Few roles are as central to Yale College as those at the helm of these residential communities. The position dates to the 1930s, when Yale adopted a housing plan modeled on the system at Oxford and Cambridge, where some colleges are led by faculty who enjoy the title “master.” It’s this borrowed nomenclature that Stephen Davis, a religious studies professor who heads Pierson College, repudiated in shedding the title “master.”

“I think there should be no context in our society or in our university in which an African-American student, professor, or staff member — or any person, for that matter — should be asked to call anyone ‘master,’” he wrote in August to the Pierson community.

It was a powerful message, catching many by surprise and raising questions about whom Davis had consulted and what sort of authority is involved in formalizing the change he has already begun to implement in Pierson. These are less important questions than the substantive ones raised by Davis, who deserves praise though he clearly isn’t looking for any, about how we use language redolent of tradition and history.

The residential college plan, and with it the installation of “masters,” was at once an innovation and a continuation of longstanding commitments. Yale was founded on the principle of the small college, premised on bonds that are not only academic but familial. We hold the heads of the residential colleges in such high esteem because they have assumed responsibility for the welfare of a segment of the student body — a community not unlike an extended family. In turn, they exert a form of control that has grown out of a tradition of patriarchal authority long entrenched in household relations.

It is therefore not startling that, for some, addressing the head of a college as “master” evokes relations of slavery and unequal marriage bound up in this tradition of patriarchal authority. The evocation is potent in the United States in ways it is not elsewhere. Plantation slavery doesn’t have the same determinative place in the modern history of England as it does here. In the 1772 Somerset case, a British jurist found that no man could be a slave on English soil — four years before the birth of the American nation.

When a black student is asked to address an authority figure as “master” — and especially when serving that person, as students do in their capacity as “master’s aides” — the association can be disempowering.

What is the purpose of subjecting our peers to this, if some find it painful? We all prize tradition, but we find no great value in this title. Few memories of Yale, few moments of personal growth or shared discovery, stem from calling the heads of residential colleges “master.”

The word “master” holds multiple meanings, and of course we can’t immunize ourselves against every fraught word. A “master” is a skilled practitioner. As an adjective, it can mean “main” or “principal,” as in a master key. At institutions of higher learning, we use the word to denote a type of degree, such as a Master of Science.

But a word’s meaning doesn’t exist in a vacuum. We understand the significance of language in the context of our individual experiences and our shared national history. When the word “master” is used as a term of address, it carries a particularly vexed meaning — undertones not shared by the name of a degree.

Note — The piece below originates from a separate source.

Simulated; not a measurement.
{"formula": "Fr2MnTe2S6", "space_group": "P-3c1", "property": "magnetic ground state among collinear orders", "method": {"name": "r²SCAN+rVV10", "program": "dft", "known_error": "On insulators without a U in our tests, it told rightly whether a magnet has a net moment or is an antiferromagnet in 124 of 135, missed measured ordered moments by 0.4 μB on average, and gave an order to 9 of 22 that really have none."}, "notes": ["The moments are spins alone, and a site's is that within a sphere whose radius is about 0.4 of its atom's shortest bond.", "The values with spin–orbit coupling rest on a further run, with no atom moved and the spins started along c. All the others leave it out.", "Nearly all the compounds of Fr from which the hull is built are copies of like elements' compounds, so a missing competing phase is likelier than usual.", "Without a U, the gap in r²SCAN+rVV10 of a compound with moments on an open d shell can be several times too narrow."], "caution": "Some of these results are doubtful; see the notes after them.", "values": {"magnetic_order": "antiferromagnetic", "kind_of_order_is_decided_in_this_method": true, "net_moment_μB_per_formula_unit": 0.0, "site_moments_μB": {"Mn": [4.35, -4.35]}, "with_spin_orbit": {"sizes_of_spin_moments_μB": {"Mn": 4.35}}, "without_it_on_the_same_k_points": {"sizes_of_spin_moments_μB": {"Mn": 4.35}}, "list_of_orders": [{"order": "spins opposed in 2/3 of the Mn–Mn pairs at 6.97 Å and half at 8.08 Å", "energy_meV_per_magnetic_atom": -11.7}, {"order": "the ground state's order (spins opposed in 2/3 of the Mn–Mn pairs at 6.97 Å and none at 8.08 Å)", "energy_meV_per_magnetic_atom": -11.0}, {"order": "spins opposed in 2/3 of the Mn–Mn pairs at 6.97 Å and all at 8.08 Å", "energy_meV_per_magnetic_atom": -10.9}, {"order": "spins opposed in none of the Mn–Mn pairs at 6.97 Å and all at 8.08 Å", "energy_meV_per_magnetic_atom": -0.2}, {"order": "parallel spins", "energy_meV_per_magnetic_atom": 0}]}, "structure": {"cell": {"a": 6.971, "c": 16.161}, "sites": [["Fr", "4d", "1/3", "2/3", 0.2049], ["Mn", "2b", 0, 0, 0], ["Te", "4d", "1/3", "2/3", 0.4625], ["S", "12g", 0.1167, 0.3224, 0.396]], "relaxed_in": "r²SCAN+rVV10", "starting_structure": "a guess, made by putting other elements into another crystal's structure, with its cell estimated from like compounds, by learned potentials and a fit to DFT's volumes"}, "ground_state": {"method": "r²SCAN+rVV10", "program": "dft", "energy_above_hull_meV_per_atom": 9}, "notes_on_the_results": {"notes": ["By their coarse meshes of k-points, the list's energies can be several meV off.", "Spins are opposed in 2/3 of the Mn–Mn pairs at 6.97 Å and in none at 8.08 Å. The spins form alternating (100) layers, 6.0 Å apart. With its spins parallel, the net moment is 5.00 μB per formula unit, which counts the spin outside the spheres too.", "This is the lowest state found from six collinear starts. The list's distances and energies, per Mn, are from rougher runs with fewer k-points, on the structure relaxed from parallel spins. With the full k-points, and relaxed only where that promised a gain, this state lies 11.0 meV per Mn below parallel spins. Relaxing this order promised next to no gain, so its structure is the one to which the parallel start relaxed. The list leaves out further states, from −0.1 up.", "By our own fit to the orders' energies, the Mn–Mn pairs at 6.97 Å favour opposed spins, yet this order has 1/3 of them parallel. So a non-collinear order, which this search leaves out, is likely to be lower."]}}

We cannot undo the word’s association with slavery. But we can make decisions about how we want to be addressed and how we want to address others. Certain terms, in specific contexts, are more ethical and inclusive, in the same way some are more appropriate and accurate.

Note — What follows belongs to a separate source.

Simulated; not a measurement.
{"formula": "La3CuSiSe7", "space_group": "P6_3", "property": "electronic permittivity and Born charges", "method": {"name": "HSE06 perturbation theory, with the ions held, on the structure from r²SCAN+rVV10", "program": "dft", "known_error": "In our tests of HSE06 on 19 crystals without moments, the electronic permittivity was typically 2% from the measured one, and at worst 35% too low."}, "notes": ["Those differ slightly, which adds to the error of any difference between the runs, and can by itself fail a check.", "The indices and the reflectance, at normal incidence, hold well below the gap and above the vibrations, and the polarisability is by Clausius and Mossotti's relation. A single permittivity is a mean over directions, and the single index and the reflectance follow from the mean electronic permittivity. The principal indices are listed lowest first, and the birefringence is their spread.", "Tensors have x along a and y in the plane of a and b, and a Born tensor is that of the atom at its site's listed position, with a row for each direction of the field. An element's sites are numbered in the structure's order.", "The structure's stability wasn't tested in HSE06.", "The remaining notes are on the crystal's structure and ground state.", "r²SCAN+rVV10 puts Cu's and Ag's filled d levels too high, so such a compound's gap is typically 0.6 to 1.1 eV too narrow, and can close."], "caution": "Some of these results are doubtful; see the notes after them.", "structure": {"cell": {"a": 10.713, "c": 6.099}, "sites": [["La", "6c", 0.1281, 0.3565, 0], ["Cu", "2a", 0, 0, 0.4748], ["Si", "2b", "1/3", "2/3", 0.5874], ["Se", "2b", "1/3", "2/3", 0.2191], ["Se", "6c", 0.0899, 0.2516, 0.4855], ["Se", "6c", 0.1079, 0.5837, 0.7292]], "relaxed_in": "r²SCAN+rVV10", "starting_structure": "a calculated one from the Materials Project"}, "values": {"electronic_permittivity": 7.17, "refractive_index": 2.68, "principal_refractive_indices": [2.642, 2.695, 2.695], "birefringence": 0.053, "reflectance_below_the_gap": 0.208, "electronic_polarisability_Å3_per_formula_unit": 48.7, "electronic_permittivity_tensor": [[7.26, 0, 0], [0, 7.26, 0], [0, 0, 6.98]], "born_charges_e": [{"site": "La", "mean": 4.15, "tensor": [[3.57, -0.21, -0.36], [-0.1, 5.05, -0.56], [-0.22, -0.09, 3.85]]}, {"site": "Cu", "mean": 0.36, "tensor": [[0.37, -0.01, 0], [0.01, 0.37, 0], [0, 0, 0.33]]}, {"site": "Si", "mean": 2.68, "tensor": [[2.47, 0.23, 0], [-0.23, 2.47, 0], [0, 0, 3.09]]}, {"site": "Se1", "mean": -2.08, "tensor": [[-1.85, -0.04, 0], [0.04, -1.85, 0], [0, 0, -2.55]]}, {"site": "Se2", "mean": -2.37, "tensor": [[-2.96, -0.17, -0.07], [-0.29, -1.63, 0.08], [0.04, 0.12, -2.52]]}, {"site": "Se3", "mean": -2.1, "tensor": [[-2.56, 0.16, -0.11], [0.29, -2.13, 0.23], [-0.19, 0.16, -1.62]]}]}, "ground_state": {"method": "r²SCAN+rVV10", "program": "dft", "energy_above_hull_meV_per_atom": 0, "magnetic_order": "none"}, "notes_on_the_results": {"notes": ["The field's k-mesh was a little too coarse. So HSE06's response is corrected by two thirds of the change that r²SCAN shows from that mesh to a converged one, since HSE06's electronic permittivity changed by about that share in our tests. Uncorrected, the mean electronic permittivity is 7.05."]}, "run_times": {"this_property": ["HSE06 single point (24 atoms, 12 k-points): 91 s on 16 vCPUs (AMD EPYC).", "HSE06 DFPT permittivity and Born charges with their ground state (24 atoms, 12 k-points): 28 min on 32 vCPUs (AMD EPYC).", "r²SCAN DFPT permittivity and Born charges with their ground state (24 atoms, 12 k-points): 4.1 min on 16 vCPUs (AMD EPYC).", "r²SCAN DFPT permittivity and Born charges with their ground state (24 atoms, 45 k-points, further k-points of its own for the field's response): 1.7 min on 16 vCPUs (AMD EPYC).", "Together these used 17 vCPU-hours."]}}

For this reason, “master” — as a form of address — should be retired at Yale, altering, too, immediately related terms: master’s house, master’s office, master’s aide, master’s tea.

The opportunity to reconsider what we want to call one another should be viewed as an intellectual challenge, not an exercise in political correctness. We might look to other terms used at Oxford and Cambridge, among them “principal” and “president.” Perhaps we will choose “magister,” the Latin root of “master,” or simply “director.”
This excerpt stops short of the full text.